22 SES 10 D, Student Movement and Migration
The process of applications to higher education (HE) undergraduate courses in the UK is now paperless. This technological move has enhanced this process twofold. Firstly, it supports an identical screening of each application. Secondly, each institution’s admission portal connected to the national system systematically highlights any non-traditional application according to each institution’s criteria.
Our paper explains how a further use of technology that synthetises secondary school data can support an institution’s policy to widen access and participation from students beyond its traditional catchment areas, in particular those living in remote areas.
Recent research has highlighted that students from Scottish rural communities are less likely to progress to HE than students from elsewhere and the majority of these students do not live in the 20% most deprived areas in Scotland.
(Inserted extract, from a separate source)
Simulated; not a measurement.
{"material": "Sr(111) on Mo₂C(110) (ζ-Fe₂N structure)", "family": "metal films on conducting carbides and nitrides", "design": {"metal": "Sr(111)", "substrate": "Mo2C(110)"}, "interface": "Sr(111) on Mo₂C(110) (ζ-Fe₂N structure)", "metal_structure": "fcc", "model": "A clean film on a clean face, at 0 K. It is strained to a common cell with at least six of its atoms to a layer, and never to a smaller one or a multiple of that, even where the two lattices match, so it usually meets the face at many different sites. The work of adhesion is the work to part them, or twice the metal's surface energy if that is less. The contact angle follows from it by the Young–Dupré equation.", "method": "r²SCAN+rVV10 with PAW at 450 eV, in the DFT code. The learned potential PET-MAD searched for the face's reconstruction and the film's placing, and DFT relaxed the lowest that it found, with the ceramic's lower half held and the film's outer layers rigid. There is no dipole correction. Each material's crystal and surface energy, and an insulator's band edges, were calculated once beforehand, and aren't among this design's timed runs.", "check_against_measurements": {"summary": "The work of adhesion was compared with published wetting, mostly read at second hand (Samsonov 1980, Xiao 1996, Nicholas 1998, Frage 2002, and others). Nearly all is of liquid drops, whose works were divided by 0.78, the median ratio of the liquids' measured tensions to the calculated surface energies. Only six pairs on these crystals were scored, too few for a verdict. Changes between Ag, Cu, Co and Ni on TiN were 0.89 J/m² off, against 1.68 for predicting none. The one change of substrate was 2.7 J/m² off, against a single doubtful angle for Co on ZrN, so the least change is supported only for a change of metal. On TiN and TiC, Ag, Cu, Co and Sn came out 0.5 to 1.2 J/m² too high. Pairs that reacted in the laboratory or were disputed were left out, though some are allowed here, such as Co on TiC. The angle was not scored, and the height is unchecked. Those six are all on the rock salt structure. Two that were found later, Cu on Mo₂C and Ag on Ti₂SnC, were missed by 0.1 and 0.2 J/m². The second was calculated to wet fully, so its value is just twice silver's surface energy. The other structures are unchecked, as are films of Sb, Bi and compounds.", "properties": {"work of adhesion": {"bar": "missed, with an error in a change of 1.30 J/m² where at most 0.45 was allowed, on 4 independent changes where 8 were needed", "least_change_taken_as_resolved": "1.5 J/m²"}}}, "known_limit": "The work to part is the strained film's, while the metal's surface energy is the unstrained one. The contact angle, the cap on the work of adhesion and any interface energy therefore mix the two, and may be biased where the strain changes the film's area by over 5%, as it does in this cell. The size of that bias wasn't calculated.", "warnings": ["To fit the cell, the film is strained by over 7% in one direction, far more than a thick film would hold. The work to part is that strained film's, while the metal's surface energy, which sets the contact angle and caps the work of adhesion, is the unstrained one."], "caution": "Some of these results are doubtful; see the notes after them.", "work_of_adhesion_J_per_m2": 0.86, "work_to_part_J_per_m2": 2.23, "work_to_part_before_sides_relax_J_per_m2": 2.49, "work_to_part_by_PET_MAD_J_per_m2": 1.86, "given_back_as_sides_relax_J_per_m2": {"film": 0.15, "ceramic": 0.11}, "contact_angle_degrees": 0, "metal_surface_energy_J_per_m2": 0.43, "ceramic_surface_energy_mean_of_both_faces_J_per_m2": 3.33, "first_layer_above_highest_ceramic_atom_angstrom": 2.1, "first_layer_to_nearest_ceramic_atom": {"Sr–Mo": {"least_angstrom": 3.03, "mean_angstrom": 3.22, "film_atoms": 8, "film_atoms_near_the_least": 6, "near_means_within_angstrom": 0.35}, "Sr–C": {"least_angstrom": 2.76, "mean_angstrom": 3.11, "film_atoms": 8, "film_atoms_near_the_least": 6, "near_means_within_angstrom": 0.35}}, "in_the_top_angstrom_of_a_cell_of_the_bare_face": "4 Mo and 2 C", "area_angstrom2": 119.5, "film_principal_strains": [0.0317, -0.0912], "angle_as_laid_between_film_shortest_in_plane_bond_and_face_shortest_repeat_degrees": 0.0, "k_mesh": [3, 2, 1], "crystals": ["Mo₂C is indexed in Pbcn, with a = 4.718 Å, b = 6.040 Å, c = 5.197 Å, as DFT relaxed it. It started from the Materials Project's entry mp-1552, which PET-MAD relaxed first."], "structure_relaxed_by_PET_MAD": {"cell_angstrom": [[-7.664, 0.0, 0.0], [0.0, -15.592, 0.0], [0.0, 0.0, 33.711]], "elements": ["Mo", "Mo", "Mo", "Mo", "Mo", "Mo", "Mo", "Mo", "Mo", "Mo", "Mo", "Mo", "C", "C", "C", "C", "C", "C", "C", "C", "C", "C", "C", "C", "Mo", "Mo", "Mo", "Mo", "Mo", "Mo", "Mo", "Mo", "Mo", "Mo", "Mo", "Mo", "Mo", "Mo", "Mo", "Mo", "Mo", "Mo", "Mo", "Mo", "Mo", "Mo", "Mo", "Mo", "C", "C", "C", "C", "C", "C", "C", "C", "C", "C", "C", "C", "Mo", "Mo", "Mo", "Mo", "Mo", "Mo", "Mo", "Mo", "Mo", "Mo", "Mo", "Mo", "Mo", "Mo", "Mo", "Mo", "Mo", "Mo", "Mo", "Mo", "Mo", "Mo", "Mo", "Mo", "C", "C", "C", "C", "C", "C", "C", "C", "C", "C", "C", "C", "Mo", "Mo", "Mo", "Mo", "Mo", "Mo", "Mo", "Mo", "Mo", "Mo", "Mo", "Mo", "Sr", "Sr", "Sr", "Sr", "Sr", "Sr", "Sr", "Sr", "Sr", "Sr", "Sr", "Sr", "Sr", "Sr", "Sr", "Sr", "Sr", "Sr", "Sr", "Sr", "Sr", "Sr", "Sr", "Sr", "Sr", "Sr", "Sr", "Sr", "Sr", "Sr", "Sr", "Sr"], "positions_angstrom": [[-3.366, -8.186, 5.5], [-3.366, -2.988, 5.5], [-3.366, -13.383, 5.5], [-7.199, -10.007, 5.5], [-7.199, -4.809, 5.5], [-7.199, -15.204, 5.5], [-0.824, -7.283, 6.356], [-0.824, -2.085, 6.356], [-0.824, -12.48, 6.356], [-4.656, -5.712, 6.356], [-4.656, -0.514, 6.356], [-4.656, -10.909, 6.356], [-2.696, -6.386, 5.951], [-2.696, -1.188, 5.951], [-2.696, -11.583, 5.951], [-6.528, -6.607, 5.952], [-6.528, -1.41, 5.952], [-6.528, -11.805, 5.952], [-0.053, -9.089, 7.166], [-0.053, -3.892, 7.166], [-0.053, -14.287, 7.166], [-3.885, -9.102, 7.166], [-3.885, -3.905, 7.166], [-3.885, -14.3, 7.166], [-1.97, -10.02, 7.127], [-1.97, -4.823, 7.127], [-1.97, -15.218, 7.127], [-5.802, -8.171, 7.127], [-5.802, -2.974, 7.127], [-5.802, -13.369, 7.127], [-6.932, -5.63, 8.102], [-6.932, -0.432, 8.102], [-6.932, -10.827, 8.102], [-3.101, -7.365, 8.102], [-3.101, -2.167, 8.102], [-3.101, -12.562, 8.102], [-0.57, -8.189, 8.992], [-0.57, -2.992, 8.992], [-0.57, -13.386, 8.992], [-4.404, -10.002, 8.992], [-4.404, -4.805, 8.992], [-4.404, -15.2, 8.992], [-5.556, -7.382, 9.909], [-5.556, -2.185, 9.909], [-5.556, -12.58, 9.909], [-1.724, -5.612, 9.909], [-1.724, -0.414, 9.909], [-1.724, -10.809, 9.909], [-7.485, -6.497, 9.95], [-7.485, -1.299, 9.95], [-7.485, -11.694, 9.95], [-3.652, -6.497, 9.95], [-3.652, -1.299, 9.95], [-3.652, -11.694, 9.95], [-4.806, -9.097, 10.851], [-4.829, -3.887, 10.864], [-4.821, -14.308, 10.853], [-0.973, -9.094, 10.851], [-0.989, -3.884, 10.854], [-0.995, -14.305, 10.865], [-6.731, -9.982, 10.873], [-6.75, -4.788, 10.913], [-6.75, -15.189, 10.908], [-2.898, -8.21, 10.868], [-2.917, -3.005, 10.905], [-2.916, -13.405, 10.911], [-4.044, -5.57, 11.797], [-4.074, -0.408, 11.834], [-4.052, -10.789, 11.809], [-0.223, -7.399, 11.81], [-0.244, -2.19, 11.835], [-0.21, -12.622, 11.798], [-5.284, -8.215, 12.707], [-5.348, -3.012, 12.73], [-5.29, -13.433, 12.712], [-1.458, -9.975, 12.707], [-1.459, -4.757, 12.715], [-1.52, -15.178, 12.731], [-6.471, -5.574, 13.699], [-6.498, -0.389, 13.772], [-6.411, -10.688, 13.635], [-2.582, -7.503, 13.637], [-2.666, -2.21, 13.771], [-2.637, -12.614, 13.698], [-4.557, -6.478, 13.586], [-4.579, -1.272, 13.702], [-4.534, -11.688, 13.666], [-0.703, -6.502, 13.667], [-0.748, -1.326, 13.701], [-0.723, -11.71, 13.584], [-1.745, -9.105, 14.742], [-1.921, -3.844, 14.785], [-1.934, -14.199, 14.81], [-5.575, -9.079, 14.737], [-5.766, -3.984, 14.806], [-5.757, -14.342, 14.772], [-7.494, -8.233, 14.537], [-7.668, -3.096, 14.553], [-7.649, -13.472, 14.443], [-3.664, -9.956, 14.54], [-3.816, -4.714, 14.442], [-3.835, -15.092, 14.561], [-1.424, -5.696, 15.331], [-1.21, -0.346, 15.415], [-0.778, -10.783, 15.333], [-4.609, -7.396, 15.336], [-5.038, -2.245, 15.417], [-5.238, -12.5, 15.33], [-9.79, -8.274, 17.336], [-6.438, -5.679, 17.082], [-10.242, -12.52, 17.086], [-5.961, -9.916, 17.33], [-11.063, -16.016, 17.906], [-6.696, -14.159, 17.458], [-10.566, -19.662, 17.478], [-7.252, -17.78, 17.891], [-5.015, -8.059, 21.127], [-8.862, -6.106, 21.095], [-5.03, -12.06, 21.088], [-8.847, -10.102, 21.126], [-5.256, -15.901, 21.42], [-8.963, -14.025, 21.18], [-5.132, -19.725, 21.181], [-9.089, -17.853, 21.424], [-7.366, -8.104, 24.709], [-3.534, -6.156, 24.709], [-7.366, -12.003, 24.709], [-3.534, -10.054, 24.709], [-7.366, -15.901, 24.709], [-3.534, -13.952, 24.709], [-7.366, -19.799, 24.709], [-3.534, -17.85, 24.709], [-9.921, -8.105, 28.211], [-6.089, -6.156, 28.211], [-9.921, -12.003, 28.211], [-6.089, -10.054, 28.211], [-9.921, -15.901, 28.211], [-6.089, -13.952, 28.211], [-9.921, -19.799, 28.211], [-6.089, -17.85, 28.211]]}, "structure_relaxed_by_DFT": {"cell_angstrom": [[-7.664, 0.0, 0.0], [0.0, -15.592, 0.0], [0.0, 0.0, 33.711]], "elements": ["Mo", "Mo", "Mo", "Mo", "Mo", "Mo", "Mo", "Mo", "Mo", "Mo", "Mo", "Mo", "C", "C", "C", "C", "C", "C", "C", "C", "C", "C", "C", "C", "Mo", "Mo", "Mo", "Mo", "Mo", "Mo", "Mo", "Mo", "Mo", "Mo", "Mo", "Mo", "Mo", "Mo", "Mo", "Mo", "Mo", "Mo", "Mo", "Mo", "Mo", "Mo", "Mo", "Mo", "C", "C", "C", "C", "C", "C", "C", "C", "C", "C", "C", "C", "Mo", "Mo", "Mo", "Mo", "Mo", "Mo", "Mo", "Mo", "Mo", "Mo", "Mo", "Mo", "Mo", "Mo", "Mo", "Mo", "Mo", "Mo", "Mo", "Mo", "Mo", "Mo", "Mo", "Mo", "C", "C", "C", "C", "C", "C", "C", "C", "C", "C", "C", "C", "Mo", "Mo", "Mo", "Mo", "Mo", "Mo", "Mo", "Mo", "Mo", "Mo", "Mo", "Mo", "Sr", "Sr", "Sr", "Sr", "Sr", "Sr", "Sr", "Sr", "Sr", "Sr", "Sr", "Sr", "Sr", "Sr", "Sr", "Sr", "Sr", "Sr", "Sr", "Sr", "Sr", "Sr", "Sr", "Sr", "Sr", "Sr", "Sr", "Sr", "Sr", "Sr", "Sr", "Sr"], "positions_angstrom": [[-3.366, -8.186, 5.5], [-3.366, -2.988, 5.5], [-3.366, -13.383, 5.5], [-7.199, -10.007, 5.5], [-7.199, -4.809, 5.5], [-7.199, -15.204, 5.5], [-0.824, -7.283, 6.356], [-0.824, -2.085, 6.356], [-0.824, -12.48, 6.356], [-4.656, -5.712, 6.356], [-4.656, -0.514, 6.356], [-4.656, -10.909, 6.356], [-2.696, -6.386, 5.951], [-2.696, -1.188, 5.951], [-2.696, -11.583, 5.951], [-6.528, -6.607, 5.952], [-6.528, -1.41, 5.952], [-6.528, -11.805, 5.952], [-0.053, -9.089, 7.166], [-0.053, -3.892, 7.166], [-0.053, -14.287, 7.166], [-3.885, -9.102, 7.166], [-3.885, -3.905, 7.166], [-3.885, -14.3, 7.166], [-1.97, -10.02, 7.127], [-1.97, -4.823, 7.127], [-1.97, -15.218, 7.127], [-5.802, -8.171, 7.127], [-5.802, -2.974, 7.127], [-5.802, -13.369, 7.127], [-6.932, -5.63, 8.102], [-6.932, -0.432, 8.102], [-6.932, -10.827, 8.102], [-3.101, -7.365, 8.102], [-3.101, -2.167, 8.102], [-3.101, -12.562, 8.102], [-0.57, -8.189, 8.992], [-0.57, -2.992, 8.992], [-0.57, -13.386, 8.992], [-4.404, -10.002, 8.992], [-4.404, -4.805, 8.992], [-4.404, -15.2, 8.992], [-5.556, -7.382, 9.909], [-5.556, -2.185, 9.909], [-5.556, -12.58, 9.909], [-1.724, -5.612, 9.909], [-1.724, -0.414, 9.909], [-1.724, -10.809, 9.909], [-7.485, -6.497, 9.95], [-7.485, -1.299, 9.95], [-7.485, -11.694, 9.95], [-3.652, -6.497, 9.95], [-3.652, -1.299, 9.95], [-3.652, -11.694, 9.95], [-4.804, -9.101, 10.868], [-4.816, -3.896, 10.878], [-4.813, -14.308, 10.869], [-0.973, -9.09, 10.868], [-0.981, -3.884, 10.868], [-0.984, -14.296, 10.877], [-6.737, -9.974, 10.852], [-6.748, -4.773, 10.879], [-6.751, -15.178, 10.883], [-2.905, -8.216, 10.855], [-2.919, -3.014, 10.881], [-2.916, -13.418, 10.879], [-4.053, -5.589, 11.809], [-4.071, -0.408, 11.831], [-4.04, -10.792, 11.801], [-0.208, -7.399, 11.801], [-0.238, -2.192, 11.831], [-0.222, -12.603, 11.808], [-5.362, -8.22, 12.692], [-5.391, -3.009, 12.72], [-5.365, -13.422, 12.699], [-1.529, -9.969, 12.693], [-1.538, -4.769, 12.698], [-1.56, -15.182, 12.72], [-6.504, -5.574, 13.675], [-6.538, -0.38, 13.726], [-6.477, -10.742, 13.622], [-2.645, -7.447, 13.628], [-2.707, -2.213, 13.733], [-2.67, -12.617, 13.676], [-4.591, -6.495, 13.609], [-4.618, -1.268, 13.687], [-4.57, -11.67, 13.626], [-0.739, -6.521, 13.622], [-0.786, -1.332, 13.681], [-0.76, -11.696, 13.606], [-1.891, -9.052, 14.735], [-1.987, -3.848, 14.778], [-1.969, -14.22, 14.824], [-5.727, -9.144, 14.734], [-5.805, -3.973, 14.823], [-5.809, -14.336, 14.778], [-7.605, -8.254, 14.566], [-7.708, -3.11, 14.567], [-7.694, -13.472, 14.466], [-3.77, -9.934, 14.563], [-3.866, -4.717, 14.467], [-3.87, -15.083, 14.565], [-1.335, -5.66, 15.305], [-1.233, -0.382, 15.402], [-0.971, -10.73, 15.336], [-4.816, -7.466, 15.336], [-5.098, -2.209, 15.405], [-5.182, -12.52, 15.308], [-9.869, -8.223, 17.353], [-6.373, -5.631, 17.175], [-10.208, -12.551, 17.173], [-6.037, -9.962, 17.358], [-11.008, -15.998, 17.988], [-6.649, -14.235, 17.499], [-10.484, -19.532, 17.491], [-7.178, -17.779, 18.012], [-4.957, -8.053, 21.04], [-8.799, -6.101, 20.991], [-4.968, -12.069, 20.995], [-8.789, -10.118, 21.044], [-5.199, -15.897, 21.454], [-8.902, -14.028, 21.19], [-5.067, -19.737, 21.193], [-9.032, -17.867, 21.46], [-7.354, -8.107, 24.715], [-3.522, -6.158, 24.715], [-7.354, -12.006, 24.715], [-3.522, -10.056, 24.715], [-7.354, -15.904, 24.715], [-3.522, -13.955, 24.715], [-7.354, -19.802, 24.715], [-3.522, -17.853, 24.715], [-9.909, -8.108, 28.217], [-6.077, -6.158, 28.217], [-9.909, -12.006, 28.217], [-6.077, -10.057, 28.217], [-9.909, -15.904, 28.217], [-6.077, -13.955, 28.217], [-9.909, -19.802, 28.217], [-6.077, -17.853, 28.217]]}, "work_of_adhesion_is_capped": "The calculated work to part is larger than the metal's own work of cohesion, so the work of adhesion is the latter. The work to part is the interface's, and a margin of under about 0.1 J/m² doesn't settle which would break first.", "notes_on_the_results": {"warnings": ["The first layer's atoms have moved sideways against one another by 0.5 Å in rms, so that layer has turned or rearranged under the rest of the film, and the results are for that structure. In PET-MAD this placing takes 1.86 J/m² to part, against a median of 1.86 for all 16."]}, "run_times": ["search of a film's placings with PET-MAD (140 atoms): 129 s on 16 vCPUs (AMD EPYC).", "r²SCAN+rVV10 relaxation of a slab, 5 runs (32 to 140 atoms): 76 to 1,774 s each on 16 vCPUs (AMD EPYC, Intel Xeon)."]}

In the Scottish context regarding widening access to university, this could be problematic. Indeed, the aim of the current policy of the Scottish government is to reach at least 20% of university entrants to come from the most deprived 20% of the population. As a result, although Scotland is rural at 75% and the progression to HE of these students is lower than the national average, many of them are not included in this current policy.
Our paper explains how this exclusion could be prevented at institutional level thanks to a further use of technology. It describes how to integrate publicly secondary school data into the screening process of an institution’s admission portal while maintining equitable treatment of all applicants to the institution’s courses.